◆ Exercise prompt: Could you reproduce the lines below from the one with "[HSE12s] Mn6ZnGeN2 (P4/mmm), substitutional" through the one with "[BLYP] ilmenite-type magnesium"? Keep both ends and add nothing.

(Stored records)
○ ○ ○

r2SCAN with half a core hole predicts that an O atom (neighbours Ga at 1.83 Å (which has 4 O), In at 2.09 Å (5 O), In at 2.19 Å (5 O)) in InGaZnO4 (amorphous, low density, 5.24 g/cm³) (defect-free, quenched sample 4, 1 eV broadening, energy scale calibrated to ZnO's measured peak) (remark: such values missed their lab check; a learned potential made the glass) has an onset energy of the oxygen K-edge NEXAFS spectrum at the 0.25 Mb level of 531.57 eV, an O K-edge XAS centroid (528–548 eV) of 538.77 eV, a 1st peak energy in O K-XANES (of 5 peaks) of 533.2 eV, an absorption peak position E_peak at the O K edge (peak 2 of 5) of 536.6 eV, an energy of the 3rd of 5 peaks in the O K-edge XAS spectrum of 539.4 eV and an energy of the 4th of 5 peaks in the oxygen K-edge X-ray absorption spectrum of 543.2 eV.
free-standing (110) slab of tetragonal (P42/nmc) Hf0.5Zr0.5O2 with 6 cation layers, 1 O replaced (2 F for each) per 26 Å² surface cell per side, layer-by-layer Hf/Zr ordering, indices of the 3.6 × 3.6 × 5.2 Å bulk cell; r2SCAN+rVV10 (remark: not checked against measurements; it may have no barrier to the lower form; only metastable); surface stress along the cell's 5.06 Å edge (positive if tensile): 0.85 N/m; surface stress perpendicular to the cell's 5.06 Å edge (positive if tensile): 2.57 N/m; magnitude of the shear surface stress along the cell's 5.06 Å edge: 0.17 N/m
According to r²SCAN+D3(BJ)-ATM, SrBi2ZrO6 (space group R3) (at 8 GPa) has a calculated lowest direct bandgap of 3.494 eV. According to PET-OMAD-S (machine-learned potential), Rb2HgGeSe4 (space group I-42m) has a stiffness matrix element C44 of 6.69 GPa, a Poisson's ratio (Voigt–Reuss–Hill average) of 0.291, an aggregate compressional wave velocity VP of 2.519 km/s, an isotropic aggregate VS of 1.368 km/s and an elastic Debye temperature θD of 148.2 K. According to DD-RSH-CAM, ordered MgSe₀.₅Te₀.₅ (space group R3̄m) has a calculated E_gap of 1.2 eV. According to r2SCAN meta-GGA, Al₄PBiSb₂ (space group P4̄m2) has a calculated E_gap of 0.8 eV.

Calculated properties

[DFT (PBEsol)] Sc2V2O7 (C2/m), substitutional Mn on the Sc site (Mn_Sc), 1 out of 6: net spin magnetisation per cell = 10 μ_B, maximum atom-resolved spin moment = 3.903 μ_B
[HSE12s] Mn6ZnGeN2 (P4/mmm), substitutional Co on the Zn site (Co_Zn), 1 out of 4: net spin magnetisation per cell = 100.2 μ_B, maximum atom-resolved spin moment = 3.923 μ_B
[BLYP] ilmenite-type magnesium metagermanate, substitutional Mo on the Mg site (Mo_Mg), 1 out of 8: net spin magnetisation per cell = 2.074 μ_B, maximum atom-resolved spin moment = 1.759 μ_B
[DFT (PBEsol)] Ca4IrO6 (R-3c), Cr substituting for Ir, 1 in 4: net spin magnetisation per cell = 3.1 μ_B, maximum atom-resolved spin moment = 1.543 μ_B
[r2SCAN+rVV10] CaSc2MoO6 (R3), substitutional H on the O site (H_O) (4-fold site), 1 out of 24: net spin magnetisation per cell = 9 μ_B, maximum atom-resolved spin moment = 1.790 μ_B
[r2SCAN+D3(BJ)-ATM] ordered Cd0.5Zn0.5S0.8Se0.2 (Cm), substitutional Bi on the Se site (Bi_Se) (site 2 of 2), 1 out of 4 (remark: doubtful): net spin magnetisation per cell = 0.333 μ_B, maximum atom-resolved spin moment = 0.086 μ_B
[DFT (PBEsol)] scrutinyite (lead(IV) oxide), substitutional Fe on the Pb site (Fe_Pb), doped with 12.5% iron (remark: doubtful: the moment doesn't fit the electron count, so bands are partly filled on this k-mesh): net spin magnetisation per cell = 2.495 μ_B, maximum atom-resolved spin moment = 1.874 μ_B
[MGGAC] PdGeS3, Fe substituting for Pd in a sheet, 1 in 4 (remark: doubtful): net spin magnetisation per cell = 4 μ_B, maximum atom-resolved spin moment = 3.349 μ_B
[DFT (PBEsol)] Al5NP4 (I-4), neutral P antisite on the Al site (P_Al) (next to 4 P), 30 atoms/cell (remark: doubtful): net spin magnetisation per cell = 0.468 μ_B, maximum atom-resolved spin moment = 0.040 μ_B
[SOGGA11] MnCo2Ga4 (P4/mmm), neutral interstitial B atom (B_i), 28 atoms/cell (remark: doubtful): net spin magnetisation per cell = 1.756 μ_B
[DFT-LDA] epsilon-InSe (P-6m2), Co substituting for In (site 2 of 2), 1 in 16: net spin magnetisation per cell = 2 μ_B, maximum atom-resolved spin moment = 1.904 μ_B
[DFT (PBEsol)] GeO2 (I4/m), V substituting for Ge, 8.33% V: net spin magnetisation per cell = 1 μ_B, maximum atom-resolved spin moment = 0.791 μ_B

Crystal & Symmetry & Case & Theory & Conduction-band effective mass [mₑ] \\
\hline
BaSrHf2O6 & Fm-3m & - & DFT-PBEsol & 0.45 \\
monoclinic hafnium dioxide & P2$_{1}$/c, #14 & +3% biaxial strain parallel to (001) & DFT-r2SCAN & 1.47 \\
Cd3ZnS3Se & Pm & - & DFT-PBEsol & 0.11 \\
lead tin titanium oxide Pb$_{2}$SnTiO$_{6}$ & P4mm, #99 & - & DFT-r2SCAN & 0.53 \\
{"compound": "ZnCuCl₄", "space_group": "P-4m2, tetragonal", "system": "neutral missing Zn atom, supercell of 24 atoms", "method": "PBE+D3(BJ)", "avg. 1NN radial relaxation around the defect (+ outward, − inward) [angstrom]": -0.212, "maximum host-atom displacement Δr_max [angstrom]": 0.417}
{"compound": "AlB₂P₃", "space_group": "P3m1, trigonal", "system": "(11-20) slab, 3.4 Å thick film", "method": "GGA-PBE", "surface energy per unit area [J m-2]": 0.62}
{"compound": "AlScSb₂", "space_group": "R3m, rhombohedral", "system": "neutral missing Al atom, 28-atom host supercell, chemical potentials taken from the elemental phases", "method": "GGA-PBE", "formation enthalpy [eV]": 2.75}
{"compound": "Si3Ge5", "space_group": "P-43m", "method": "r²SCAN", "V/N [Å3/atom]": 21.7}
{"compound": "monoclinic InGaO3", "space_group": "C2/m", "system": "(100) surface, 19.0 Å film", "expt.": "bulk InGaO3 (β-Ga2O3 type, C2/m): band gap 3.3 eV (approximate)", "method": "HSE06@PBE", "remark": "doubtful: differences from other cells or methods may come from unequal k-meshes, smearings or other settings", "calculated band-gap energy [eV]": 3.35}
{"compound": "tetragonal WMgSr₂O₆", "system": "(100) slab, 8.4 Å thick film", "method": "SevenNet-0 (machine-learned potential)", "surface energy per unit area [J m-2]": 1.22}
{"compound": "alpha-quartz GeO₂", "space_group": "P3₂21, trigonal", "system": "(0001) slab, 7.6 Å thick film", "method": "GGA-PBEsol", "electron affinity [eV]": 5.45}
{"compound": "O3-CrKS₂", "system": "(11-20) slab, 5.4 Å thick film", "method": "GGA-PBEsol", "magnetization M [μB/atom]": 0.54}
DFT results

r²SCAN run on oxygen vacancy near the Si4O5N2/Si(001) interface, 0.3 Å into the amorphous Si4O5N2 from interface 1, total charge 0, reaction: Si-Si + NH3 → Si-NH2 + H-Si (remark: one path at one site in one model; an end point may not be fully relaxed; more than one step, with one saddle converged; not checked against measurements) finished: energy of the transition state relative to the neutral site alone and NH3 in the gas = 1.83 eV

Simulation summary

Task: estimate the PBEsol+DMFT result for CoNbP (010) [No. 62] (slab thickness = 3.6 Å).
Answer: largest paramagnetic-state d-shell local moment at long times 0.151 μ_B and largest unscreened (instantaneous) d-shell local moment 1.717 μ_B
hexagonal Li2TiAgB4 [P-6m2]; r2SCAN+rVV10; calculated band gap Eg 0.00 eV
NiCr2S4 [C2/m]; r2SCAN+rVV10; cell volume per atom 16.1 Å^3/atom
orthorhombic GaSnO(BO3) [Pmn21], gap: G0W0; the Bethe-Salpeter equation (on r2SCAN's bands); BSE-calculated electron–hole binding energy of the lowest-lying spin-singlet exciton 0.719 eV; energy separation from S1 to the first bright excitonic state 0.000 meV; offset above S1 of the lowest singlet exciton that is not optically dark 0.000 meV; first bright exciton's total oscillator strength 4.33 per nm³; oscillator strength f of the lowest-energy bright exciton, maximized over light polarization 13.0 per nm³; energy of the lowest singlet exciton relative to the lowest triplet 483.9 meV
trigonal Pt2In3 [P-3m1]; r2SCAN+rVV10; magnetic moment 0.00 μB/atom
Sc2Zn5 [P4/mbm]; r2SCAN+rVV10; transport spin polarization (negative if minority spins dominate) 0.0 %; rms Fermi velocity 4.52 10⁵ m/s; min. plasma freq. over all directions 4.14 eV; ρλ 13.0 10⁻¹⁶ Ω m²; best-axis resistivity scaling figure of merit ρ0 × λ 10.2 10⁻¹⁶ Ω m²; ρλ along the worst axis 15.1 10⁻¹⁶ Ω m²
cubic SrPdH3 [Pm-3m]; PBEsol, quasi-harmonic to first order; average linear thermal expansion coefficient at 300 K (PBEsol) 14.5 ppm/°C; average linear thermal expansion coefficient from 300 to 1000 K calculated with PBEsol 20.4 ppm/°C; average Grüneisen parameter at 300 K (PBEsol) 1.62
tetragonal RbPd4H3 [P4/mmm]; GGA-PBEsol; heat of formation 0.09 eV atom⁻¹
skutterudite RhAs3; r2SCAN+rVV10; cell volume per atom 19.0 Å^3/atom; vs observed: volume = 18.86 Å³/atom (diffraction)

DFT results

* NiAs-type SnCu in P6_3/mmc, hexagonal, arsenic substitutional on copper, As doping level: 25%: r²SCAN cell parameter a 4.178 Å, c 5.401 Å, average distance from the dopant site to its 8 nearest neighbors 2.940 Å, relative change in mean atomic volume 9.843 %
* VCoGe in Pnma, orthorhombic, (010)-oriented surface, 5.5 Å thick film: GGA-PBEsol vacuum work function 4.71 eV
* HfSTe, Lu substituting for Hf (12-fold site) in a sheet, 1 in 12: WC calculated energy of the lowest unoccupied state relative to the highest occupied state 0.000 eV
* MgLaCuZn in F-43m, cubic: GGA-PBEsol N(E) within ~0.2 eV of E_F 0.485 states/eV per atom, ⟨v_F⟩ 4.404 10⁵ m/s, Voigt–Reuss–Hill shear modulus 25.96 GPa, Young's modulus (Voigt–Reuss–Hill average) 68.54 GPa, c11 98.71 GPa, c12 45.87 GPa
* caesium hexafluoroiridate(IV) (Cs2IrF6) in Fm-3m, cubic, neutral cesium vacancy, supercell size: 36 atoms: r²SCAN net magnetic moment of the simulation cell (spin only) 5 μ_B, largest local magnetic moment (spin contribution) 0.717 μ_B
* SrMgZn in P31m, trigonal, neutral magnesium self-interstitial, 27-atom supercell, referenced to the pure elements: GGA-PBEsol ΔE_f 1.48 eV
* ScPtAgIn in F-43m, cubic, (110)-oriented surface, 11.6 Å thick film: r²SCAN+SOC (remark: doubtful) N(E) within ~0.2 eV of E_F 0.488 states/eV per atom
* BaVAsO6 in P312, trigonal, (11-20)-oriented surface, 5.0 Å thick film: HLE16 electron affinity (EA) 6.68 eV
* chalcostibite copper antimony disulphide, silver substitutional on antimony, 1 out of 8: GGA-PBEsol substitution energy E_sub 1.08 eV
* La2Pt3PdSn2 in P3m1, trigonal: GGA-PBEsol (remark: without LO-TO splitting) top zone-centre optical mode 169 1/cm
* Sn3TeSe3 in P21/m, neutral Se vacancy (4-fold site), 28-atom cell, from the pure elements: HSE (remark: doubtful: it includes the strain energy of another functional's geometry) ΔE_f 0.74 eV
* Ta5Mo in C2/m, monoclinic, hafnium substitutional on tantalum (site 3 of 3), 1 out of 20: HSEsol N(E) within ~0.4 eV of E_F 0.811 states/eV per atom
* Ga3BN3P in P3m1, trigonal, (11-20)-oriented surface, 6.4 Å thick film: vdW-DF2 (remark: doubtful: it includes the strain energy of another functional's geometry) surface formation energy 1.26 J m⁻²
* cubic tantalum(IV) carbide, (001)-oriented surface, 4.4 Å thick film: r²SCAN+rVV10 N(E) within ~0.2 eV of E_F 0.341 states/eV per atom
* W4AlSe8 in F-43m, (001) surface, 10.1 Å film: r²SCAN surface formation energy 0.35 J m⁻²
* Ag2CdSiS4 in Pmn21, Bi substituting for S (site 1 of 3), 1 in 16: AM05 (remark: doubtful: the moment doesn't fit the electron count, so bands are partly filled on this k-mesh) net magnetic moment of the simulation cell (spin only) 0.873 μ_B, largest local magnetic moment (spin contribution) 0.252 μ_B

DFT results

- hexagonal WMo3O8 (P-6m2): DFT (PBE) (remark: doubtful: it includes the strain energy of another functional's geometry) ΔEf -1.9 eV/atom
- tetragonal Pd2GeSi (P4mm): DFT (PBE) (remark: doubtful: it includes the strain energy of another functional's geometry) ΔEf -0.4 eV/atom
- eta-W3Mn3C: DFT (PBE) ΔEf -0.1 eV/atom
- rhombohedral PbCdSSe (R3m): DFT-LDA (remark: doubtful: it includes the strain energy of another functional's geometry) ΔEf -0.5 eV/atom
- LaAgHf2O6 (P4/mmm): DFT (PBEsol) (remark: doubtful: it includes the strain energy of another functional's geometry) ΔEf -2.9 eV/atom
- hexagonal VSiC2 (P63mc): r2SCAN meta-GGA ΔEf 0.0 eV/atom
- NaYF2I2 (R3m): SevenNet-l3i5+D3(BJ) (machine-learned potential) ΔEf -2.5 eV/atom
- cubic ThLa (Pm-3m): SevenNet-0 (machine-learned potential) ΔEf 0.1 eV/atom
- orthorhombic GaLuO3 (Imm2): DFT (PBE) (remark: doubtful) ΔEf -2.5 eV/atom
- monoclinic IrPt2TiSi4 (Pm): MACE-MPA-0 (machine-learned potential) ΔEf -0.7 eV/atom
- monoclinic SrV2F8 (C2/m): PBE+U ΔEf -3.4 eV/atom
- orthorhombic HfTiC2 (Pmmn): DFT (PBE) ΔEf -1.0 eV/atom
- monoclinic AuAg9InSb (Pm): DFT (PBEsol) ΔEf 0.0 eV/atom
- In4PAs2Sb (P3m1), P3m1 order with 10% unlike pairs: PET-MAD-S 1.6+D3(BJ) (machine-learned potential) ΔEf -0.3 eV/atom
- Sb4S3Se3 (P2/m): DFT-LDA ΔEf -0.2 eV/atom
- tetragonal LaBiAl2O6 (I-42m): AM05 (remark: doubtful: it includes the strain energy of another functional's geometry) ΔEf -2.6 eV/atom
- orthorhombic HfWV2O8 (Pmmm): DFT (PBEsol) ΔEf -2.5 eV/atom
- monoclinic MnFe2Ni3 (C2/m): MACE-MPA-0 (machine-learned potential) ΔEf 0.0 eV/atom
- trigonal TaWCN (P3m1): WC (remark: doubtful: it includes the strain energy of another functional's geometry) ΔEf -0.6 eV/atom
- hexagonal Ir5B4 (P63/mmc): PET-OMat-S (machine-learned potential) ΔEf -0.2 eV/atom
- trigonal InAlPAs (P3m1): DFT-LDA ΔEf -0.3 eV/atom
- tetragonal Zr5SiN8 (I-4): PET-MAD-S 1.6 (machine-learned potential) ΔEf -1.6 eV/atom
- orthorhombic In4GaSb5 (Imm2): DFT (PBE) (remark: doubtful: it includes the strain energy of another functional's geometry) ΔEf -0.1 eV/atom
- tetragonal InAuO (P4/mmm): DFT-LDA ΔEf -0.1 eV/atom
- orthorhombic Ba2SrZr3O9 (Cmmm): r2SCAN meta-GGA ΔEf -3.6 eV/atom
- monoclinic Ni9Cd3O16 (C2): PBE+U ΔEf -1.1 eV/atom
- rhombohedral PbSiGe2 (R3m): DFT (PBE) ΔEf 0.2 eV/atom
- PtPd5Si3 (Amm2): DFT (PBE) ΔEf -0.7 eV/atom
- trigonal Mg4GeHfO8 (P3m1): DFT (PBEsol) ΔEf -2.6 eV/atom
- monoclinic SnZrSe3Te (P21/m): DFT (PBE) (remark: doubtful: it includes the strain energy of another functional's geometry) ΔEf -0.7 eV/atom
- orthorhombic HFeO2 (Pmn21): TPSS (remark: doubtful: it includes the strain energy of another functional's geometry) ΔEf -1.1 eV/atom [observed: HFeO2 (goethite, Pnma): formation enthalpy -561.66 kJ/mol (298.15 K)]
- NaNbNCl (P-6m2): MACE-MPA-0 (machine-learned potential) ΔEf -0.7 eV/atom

○ ○ ○

◆ Solution for this problem:
[HSE12s] Mn6ZnGeN2 (P4/mmm), substitutional Co on the Zn site (Co_Zn), 1 out of 4: net spin magnetisation per cell = 100.2 μ_B, maximum atom-resolved spin moment = 3.923 μ_B
[BLYP] ilmenite-type magnesium metagermanate, substitutional Mo on the Mg site (Mo_Mg), 1 out of 8: net spin magnetisation per cell = 2.074 μ_B, maximum atom-resolved spin moment = 1.759 μ_B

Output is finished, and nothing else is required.